Here's a throwback to when vampires weren't sexy, misunderstood, tortured souls but rather just reanimated corpses that fed on the living.
Allen Grey (Julian West) is a student of the paranormal looking for an experience, and boy, does he find one. While on vacation in a small town, he stumbles upon a family plagued by a mysterious illness. One of the daughters, Léone (Sybille Schmitz), has wasted away with only a mark on her neck. Though she is being treated by the local doctor (Jan Hieronimko), her prognosis is grim until one of the servants (Albert Bras) reads about a similar occurrence from years ago believed to be the work of a vampire.

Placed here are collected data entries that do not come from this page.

Relaxed structures: P63mc ZnO(10-10) on P4/mbm RbAlF4(100)

2 cells of ZnO(10-10) on 1 of RbAlF4(100), with [0001] along [010]; the film is strained by −2.5% and −3.6% in the plane and +3.6% along its normal. The learned potential PET-MAD placed the film on the substrate, for up to three pairs of terminations. DFT then relaxed up to 6 Å on each side of the interface, with the rest of the substrate held and the rest of the film rigid, and the same atoms of each slab alone.

The slab of P4/mbm RbAlF4(100) alone (8 Al, 32 F and 8 Rb atoms), relaxed in r2SCAN+rVV10:
48
Lattice="5.0745 0 0 0 6.233 0 0 0 33.6" pbc="T T F"
F 3.98 0.006 6.948
Rb 4.861 3.125 7.505
F 2.243 1.668 7.673
F 2.244 4.573 7.668
Al 2.605 0.004 7.993
F 1.03 0.002 8.981
F 3.512 0.002 9.507
Rb 2.479 3.118 10.383
Al 0.009 0.001 10.491
F 5.041 1.76 10.457
F 5.041 4.475 10.451
F 1.518 0 11.51
F 4.064 6.231 12.014
Al 2.537 0 13.032
F 2.537 1.762 13.032
Rb 0 3.116 13.032
F 2.537 4.471 13.032
F 1.022 0 14.054
F 3.559 0 14.547
Al 0 0 15.569
F 0 1.762 15.569
Rb 2.537 3.116 15.569
F 0 4.471 15.569
F 1.515 0 16.592
F 4.053 0 17.085
Al 2.537 0 18.107
F 2.537 1.762 18.107
Rb 0 3.116 18.107
F 2.537 4.471 18.107
F 1.022 0 19.129
F 3.559 0 19.622
Al 0 0 20.644
F 0 1.762 20.644
Rb 2.537 3.116 20.644
F 0 4.471 20.644
F 1.519 6.225 21.67
F 4.052 6.215 22.163
F 2.526 1.81 23.123
Al 2.549 0.049 23.194
Rb 5.021 3.094 23.226
F 2.476 4.535 23.312
F 0.985 0.176 24.188
F 3.588 0.17 24.684
F 4.66 4.422 25.682
Al 0.072 6.084 25.67
Rb 2.329 2.944 26.154
F 4.862 1.401 26.361
F 1.464 5.737 26.628

The strained slab of P63mc ZnO(10-10) alone (32 O and 32 Zn atoms), relaxed in r2SCAN+rVV10:
64
Lattice="5.0745 0 0 0 6.233 0 0 0 34.56" pbc="T T F"
O 4.335 0.096 6.604
O 4.335 3.212 6.604
Zn 2.537 0.097 6.952
Zn 2.537 3.214 6.952
Zn 4.878 1.654 7.554
Zn 4.878 4.77 7.554
O 1.747 1.656 7.702
O 1.747 4.772 7.702
O 4.301 1.65 9.495
O 4.301 4.766 9.495
Zn 2.349 1.65 9.585
Zn 2.349 4.766 9.585
Zn 4.854 0.091 10.528
Zn 4.854 3.207 10.528
O 1.749 0.092 10.572
O 1.749 3.208 10.572
Zn 2.337 0.085 12.42
O 4.302 0.09 12.409
Zn 2.337 3.202 12.42
O 4.302 3.206 12.409
Zn 4.874 1.645 13.443
Zn 4.874 4.762 13.443
O 1.765 1.646 13.453
O 1.765 4.763 13.453
Zn 2.337 1.644 15.319
O 4.302 1.648 15.308
Zn 2.337 4.76 15.319
O 4.302 4.764 15.308
Zn 4.874 0.087 16.342
Zn 4.874 3.204 16.342
O 1.765 0.088 16.352
O 1.765 3.205 16.352
Zn 2.337 0.085 18.217
O 4.302 0.09 18.207
Zn 2.337 3.202 18.217
O 4.302 3.206 18.207
Zn 4.874 1.645 19.24
Zn 4.874 4.762 19.24
O 1.765 1.646 19.25
O 1.765 4.763 19.25
Zn 2.337 1.644 21.116
O 4.302 1.648 21.105
Zn 2.337 4.76 21.116
O 4.302 4.764 21.105
O 1.765 0.088 22.149
Zn 4.874 0.087 22.139
O 1.765 3.205 22.149
Zn 4.874 3.204 22.139
Zn 2.317 0.089 24.031
O 4.284 0.092 23.987
Zn 2.317 3.205 24.031
O 4.284 3.208 23.987
Zn 4.887 1.65 24.975
Zn 4.887 4.766 24.975
O 1.763 1.648 25.065
O 1.763 4.764 25.065
O 4.285 1.654 26.858
O 4.285 4.771 26.858
Zn 2.343 1.652 27.005
Zn 2.343 4.768 27.005
Zn 0 0.096 27.607
Zn 0 3.213 27.607
O 1.798 0.093 27.956
O 1.798 3.21 27.956

The interface (8 Al, 32 F, 32 O, 8 Rb and 32 Zn atoms), relaxed in r2SCAN+rVV10:
112
Lattice="5.0745 0 0 0 6.233 0 0 0 57.6" pbc="T T F"
F 1.444 0.009 7.044
Rb 0.32 3.124 7.931
F 2.994 1.639 8.213
F 2.988 4.606 8.217
Al 2.462 0.008 8.434
F 1.054 0.013 9.501
F 3.541 0.009 9.967
Rb 2.603 3.122 10.89
F 0.018 4.479 10.947
Al 5.06 0.004 11.004
F 0.017 1.761 10.963
F 1.51 0 12.023
F 4.054 6.23 12.514
Al 2.537 0 13.541
F 2.537 1.762 13.541
Rb 0 3.116 13.541
F 2.537 4.471 13.541
F 1.022 0 14.563
F 3.559 0 15.056
Al 0 0 16.078
F 0 1.762 16.078
Rb 2.537 3.116 16.078
F 0 4.471 16.078
F 1.515 0 17.1
F 4.053 0 17.594
Al 2.537 0 18.616
F 2.537 1.762 18.616
Rb 0 3.116 18.616
F 2.537 4.471 18.616
F 1.022 0 19.638
F 3.559 0 20.131
Al 0 0 21.153
F 0 1.762 21.153
Rb 2.537 3.116 21.153
F 0 4.471 21.153
F 1.533 0.007 22.159
F 4.077 6.207 22.694
F 2.624 1.818 23.609
Al 2.533 0.07 23.668
Rb 0.057 3.093 23.771
F 2.507 4.564 23.815
F 0.999 0.267 24.677
F 3.516 0.135 25.259
Al 5.028 0.029 26.141
F 0.386 4.592 26.066
F 0.249 1.678 26.558
Rb 2.712 3.326 26.84
F 4.299 5.95 27.703
O 1.995 1.959 29.18
O 1.941 5.028 29.168
Zn 0.082 5.122 29.388
Zn 0.168 1.929 29.505
Zn 2.526 0.358 30.125
Zn 2.491 3.516 30.225
O 4.46 3.523 30.222
O 4.465 0.419 30.352
O 1.951 0.396 32.071
O 1.927 3.513 32.11
Zn 5.043 3.525 32.126
Zn 0.002 0.402 32.197
Zn 2.502 1.943 33.123
Zn 2.498 5.082 33.125
O 4.466 1.978 33.159
O 4.463 5.064 33.16
O 1.941 1.958 35.001
Zn 5.051 1.954 35.011
O 1.941 5.075 35.001
Zn 5.051 5.07 35.011
Zn 2.513 0.397 36.034
O 4.479 0.398 36.044
Zn 2.513 3.514 36.034
O 4.479 3.515 36.044
O 1.941 0.4 37.899
Zn 5.051 0.396 37.91
O 1.941 3.517 37.899
Zn 5.051 3.512 37.91
Zn 2.513 1.956 38.933
O 4.479 1.957 38.943
Zn 2.513 5.072 38.933
O 4.479 5.073 38.943
O 1.941 1.958 40.798
Zn 5.051 1.954 40.808
O 1.941 5.075 40.798
Zn 5.051 5.07 40.808
Zn 2.513 0.397 41.832
O 4.479 0.398 41.841
Zn 2.513 3.514 41.832
O 4.479 3.515 41.841
O 1.941 0.4 43.696
Zn 5.051 0.396 43.707
O 1.941 3.517 43.696
Zn 5.051 3.512 43.707
Zn 2.513 1.956 44.73
O 4.479 1.957 44.74
Zn 2.513 5.072 44.73
O 4.479 5.073 44.74
O 1.924 1.96 46.578
Zn 5.031 1.957 46.622
O 1.924 5.077 46.578
Zn 5.031 5.074 46.622
Zn 2.526 0.401 47.566
Zn 2.526 3.518 47.566
O 4.477 0.4 47.656
O 4.477 3.517 47.656
O 1.924 0.406 49.449
O 1.924 3.523 49.449
Zn 5.056 0.404 49.596
Zn 5.056 3.52 49.596
Zn 2.714 1.965 50.198
Zn 2.714 5.081 50.198
O 4.512 1.962 50.547
O 4.512 5.078 50.547

The slab of P4/mbm RbAlF4(100) alone (8 Al, 32 F and 8 Rb atoms), relaxed in r2SCAN+rVV10:
48
Lattice="5.0745 0 0 0 6.233 0 0 0 33.6" pbc="T T F"
F 1.444 0.009 6.552
Rb 0.32 3.124 7.439
F 2.994 1.639 7.721
F 2.988 4.606 7.725
Al 2.462 0.008 7.941
F 1.054 0.013 9.009
F 3.541 0.009 9.475
Rb 2.603 3.122 10.398
Al 5.06 0.004 10.512
F 0.017 1.761 10.471
F 0.018 4.479 10.455
F 1.51 0 11.531
F 4.054 6.23 12.022
Al 2.537 0 13.049
F 2.537 1.762 13.049
Rb 0 3.116 13.049
F 2.537 4.471 13.049
F 1.022 0 14.071
F 3.559 0 14.564
Al 0 0 15.586
F 0 1.762 15.586
Rb 2.537 3.116 15.586
F 0 4.471 15.586
F 1.515 0 16.608
F 4.053 0 17.102
Al 2.537 0 18.123
F 2.537 1.762 18.123
Rb 0 3.116 18.123
F 2.537 4.471 18.123
F 1.022 0 19.146
F 3.559 0 19.639
Al 0 0 20.661
F 0 1.762 20.661
Rb 2.537 3.116 20.661
F 0 4.471 20.661
F 1.513 6.197 21.694
F 4.039 0.007 22.162
F 2.53 1.831 23.087
Al 2.525 0.075 23.201
Rb 0.051 3.097 23.255
F 2.596 4.569 23.403
F 1.036 0.181 24.257
F 3.639 0.316 24.658
F 0.459 4.484 25.66
Al 4.975 6.121 25.74
Rb 2.826 3.056 26.268
F 0.466 1.385 26.351
F 3.869 5.745 27.003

Allen Grey is much less of a protagonist than he is just kind of a nosy bystander. He is a very passive character that things just kind of happen around, which is also an unusual narrative choice. There are some pretty neat effects for the time period and it's a scant hour and a quarter long, but I will say that it involves a fair amount of reading and the subtitles superimposed over the text of a book makes it kind of challenging.
I did think it was neat that this version was restored from French and German prints with the English believed to be lost. Is this the most important film ever preserved? No, but it is definitely worth watching. It's on the Criterion channel and they also have a full length commentary that I'm sure is also great but I didn't listen to because ain't nobody got time for that this close to Halloween.
One more day! Light your jack-o-lanterns and ready the candy!